The FTC’s failure to make the case that Facebook wields monopoly power over the market for PSNs using relevant, credible metrics in the original filing of the lawsuit calls into question its ability to do so in a subsequent re-filing. Perhaps the appointment of Lina Khan to FTC chair provides the commission with renewed moral zeal in pursuing “Big Tech,” but a deficit of vigor isn’t an obvious culprit for this dismissal. Can Facebook or any other pervasive social platform be policed capably by organizations that don’t understand the underlying business models that enable them?

The Judge’s opinion in the FTC case called to mind Mark Zuckerberg’s infamous “Senator, we run ads” retort to Orrin Hatch when asked how the company makes money during Congressional testimony in 2018 following the Cambridge Analytica revelation. These businesses are inscrutable black boxes to the authorities and legislative bodies that are tasked with constraining their natural tendencies toward excess: of data collection, of competitive suppression, etc.

And what we see happening with a dearth of effective regulation is a form of self-regulation that’s really designed to confuse any helpful, progressive analysis of the competitive landscape. App Tracking Transparency, Apple’s new privacy policy, is the perfect example of this: it is regulatory capture not through bribery or paid influence from special interests but through distraction. Ostensibly, from the perspective of users, App Tracking Transparency is a privacy protection mechanism that empowers consumers with choice related to how their data is utilized in service of personalized advertising, and by whom. But in reality, App Tracking Transparency simply suppresses competition within the digital advertising market and privileges Apple’s position as a gatekeeper for the iOS ecosystem.

But App Tracking Transparency is dressed up in verbiage that absolves it from scrutiny by the press and presumably by regulatory authorities: “privacy” and “consumer choice” and “data protection” and “tracking.” Big Tech can use Privacy as a red herring to bamboozle its way out of regulation because Senators can’t articulate how social platforms generate revenue, and the FTC, while certain that a specific company is a monopoly, can’t quite put its finger on why.

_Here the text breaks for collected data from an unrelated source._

| Formula | Space group | Case | Method | Remark | Result |
|---|---|---|---|---|---|
| TaTiSiGe(100) | Pmmn | 5.4 Å thick | PBE | - | DOS within ~0.2 eV of EF 0.841 states/eV per atom |
| ZnCo2Fe(110) | P4/mmm | 6.1 Å thick | PBE | - | DOS within ~0.2 eV of EF 1.003 states/eV per atom; spin polarization P close to the Fermi level -67.58 %; max. atomic spin moment ms 2.779 μ_B |
| L12 Au3Ni | Pm-3m | (111) surface, 9.2 Å film | PBEsol | doubtful | DOS within ~0.2 eV of EF 0.771 states/eV per atom |
| Tl2Au(101) | I4/mcm | 11.4 Å thick | optB88-vdW | doubtful | DOS within ~0.2 eV of EF 0.367 states/eV per atom |
| NbTaP2(11-20) | P-6m2 | 9.9 Å thick | PBE | - | DOS within ~0.2 eV of EF 0.494 states/eV per atom |
| W2GeSi3 | P4mm | - | PBE | - | DOS within ~0.2 eV of EF 0.134 states/eV per atom; Hill shear modulus 173.6 GPa; VRH Young's modulus 406.7 GPa; C11 392.6 GPa; C12 116.9 GPa; C13 93.38 GPa |
| CeAl3 (cerium trialuminide) | - | (111)-oriented film, ~10 Å thick | r2SCAN | - | DOS within ~0.2 eV of EF 1.364 states/eV per atom |
| Zr3CN2(001) | Immm | 9.9 Å thick | LDA | - | DOS within ~0.2 eV of EF 0.411 states/eV per atom |
| Ni2Fe3(100) | C2/m | 11.6 Å thick | PBE | - | DOS within ~0.2 eV of EF 1.048 states/eV per atom; spin polarization P close to the Fermi level -67.85 %; max. atomic spin moment ms 2.705 μ_B |
| AlGaNAs | P3m1 | - | PBE | - | DOS within ~0.2 eV of EF 0.136 states/eV per atom; Fermi velocity averaged over the Fermi surface 3.876 10⁵ m/s |
| GaSe (gallium selenide) | P63/mmc | (10-10) facet, 13.3 Å thick | PBE | - | DOS within ~0.2 eV of EF 0.358 states/eV per atom |
| L10 CuAu(110) | - | 12.0 Å thick | LDA | - | DOS within ~0.2 eV of EF 0.356 states/eV per atom |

Google announced last week that it will delay the phasing out of 3rd-party cookies in its Chrome browser until 2023, partly to allow it to cooperate with the UK’s Competition and Markets Authority. But Google introduced the Privacy Sandbox in August 2019, and it declared that it would transition away from 3rd party cookies by 2022 in January 2020, 18 months ago. At this point: can sclerotic regulatory bodies influence the machinations of Big Tech, or do they merely provide convenient, credible air cover for privacy policy postponements and thinly-disguised unilateral market grabs like App Tracking Transparency?